* [Quoted passage]:
== Segment start ==

Equation (13) is the Cauchy–Euler equation. Thus, $y=x^m$ is a solution of the differential equation whenever m is a solution of the auxiliary equation

$$m\left(m^2-3m+\frac{2-\alpha }{1-\alpha }\right)=0$$

There are three different cases to be considered, depending on whether the roots of this auxiliary equation are real and distinct ($0<\alpha <\frac{1}{5}$), real and equal ($\alpha =\frac{1}{5}$), or complex ($\frac{1}{5}<\alpha <1$).

Solving the last equation leads to three different solutions $u_1\left(t\right)$, $v_1\left(t\right)$ and $w_1$ according to the domain of $\alpha$. As a result, the exact solutions of coherence and population inversion can be derived. We consider $u\left(0\right)=0,$$v\left(0\right)=0,w\left(0\right)=-1$ as initial conditions of the two-level system (which means that the initial population is in the ground state). By following the above steps, our methods allow us to obtain two families of dynamical solutions: the solutions in the case $0<\alpha <\frac{1}{5}$ and $\frac{1}{5}<\alpha <1$. All details are given in the Appendix A. The case $\alpha =\frac{1}{5}$ is irrelevant for the study of Atomic Population Inversion, since it is a constant.

4. Discussion

By analytically solving Equation (13), we get a spectrum of solutions that depends on $\alpha$. Therefore, in this part, we discuss the atomic population inversion at the steady state (infinity) for the obtained solutions for two different cases: $0<\alpha <\frac{1}{5}$ and $\frac{1}{5}<\alpha <1$. Hence, we first start examining the case $\frac{1}{5}<\alpha <1$. For $\alpha$ equals to $\frac{1}{2}$, we notice that Equation (13) becomes:

$$\frac{d^3{u}_1}{d{x}^3}+\frac{1}{x^2}\frac{d{u}_1}{dx}=0$$

(16)

== Segment end ==

* [Exercise requirements]:
Answer these questions from the passage on the Cauchy–Euler equation:
1. For which range of α are the roots of the auxiliary equation complex?
2. What initial conditions are used for the two-level system?
3. Which value of α does the Discussion section look at first?

* [Recorded information]:

== Segment start ==

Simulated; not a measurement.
{"formula": "CaMgF4", "space_group": "Cmc2_1", "property": "spin–orbit splittings at the band edges", "method": {"name": "r²SCAN with spin–orbit coupling", "program": "dft", "known_error": "In our tests on 11 semiconductors with no atom heavier than tellurium, r²SCAN's split-off energies were typically 5% under the measured ones (in Carrier and Wei, arXiv:cond-mat/0403409), while its gaps are usually too narrow, and its spin splittings have had only one test against measurement (Sakano et al., arXiv:1205.3005)."}, "notes": ["The bands, and so the gap, were made self-consistent with spin–orbit coupling, with no atom moved.", "Coordinates of k are in the reciprocal axes of the conventional cell.", "The remaining notes are on the crystal's structure and ground state.", "The gap of a halide in r²SCAN is typically 25 to 35% too narrow, by our tests."], "caution": "The crystal's structure or ground state is in some doubt; see the notes after the results.", "values": {"r²SCAN_gap_without_the_coupling_eV": 7.65, "r²SCAN_gap_with_the_coupling_eV": 7.65, "valence_top_at": "near k = (0.5, 0.5, 0.25)", "conduction_bottom_at": "Γ", "valence_spin_splitting_meV": 5, "conduction_spin_splitting_meV": 0, "conduction_spin_splitting_coefficient_α_eV_Å": "under 0.05"}, "structure": {"cell": {"a": 3.823, "b": 14.432, "c": 5.364}, "sites": [["Ca", "4a", 0, 0.1698, 0], ["Mg", "4a", 0, 0.4156, 0.0614], ["F", "4a", 0, 0.0952, 0.594], ["F", "4a", 0, 0.2946, 0.2629], ["F", "4a", 0, 0.3354, 0.7653], ["F", "4a", 0, 0.4637, 0.4089]], "relaxed_in": "r²SCAN", "starting_structure": "a calculated one from the Alexandria database"}, "ground_state": {"method": "r²SCAN", "program": "dft", "energy_above_hull_meV_per_atom": 63, "magnetic_order": "none"}, "notes_on_the_results": {"notes": ["Without the coupling, neither edge is a threefold level that lies clear of the other bands, so no split-off energy is given.", "Spins at the valence edge: the band's two branches lie 4.7 meV apart. The edge is a valley away from the k-points at which time reversal makes them meet, so it has no linear coefficient.", "Spins at the conduction edge: the band's two branches lie within 1 meV of each other. Near Γ they have no splitting that is linear in k, or one with a coefficient under 0.05 eV Å.", "The remaining notes are on the crystal's structure and ground state.", "The crystal's relaxation began in space group Cm with 12 atoms in the primitive cell, and ended within 0.03 Å of the higher symmetry of space group Cmc2_1.", "Another structure of this formula, one from Alexandria in space group C2/c, lies 26 meV per atom below the crystal."]}, "run_times": {"this_property": ["r²SCAN+SOC single point with band energies (12 atoms, 72 k-points, with a search for the band edges over many further k-points): 23 s on 16 vCPUs (AMD EPYC)."]}}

== Segment end ==

* [Result]:
1. 1/5 < α < 1
2. u(0) = 0, v(0) = 0, w(0) = −1
3. α = 1/2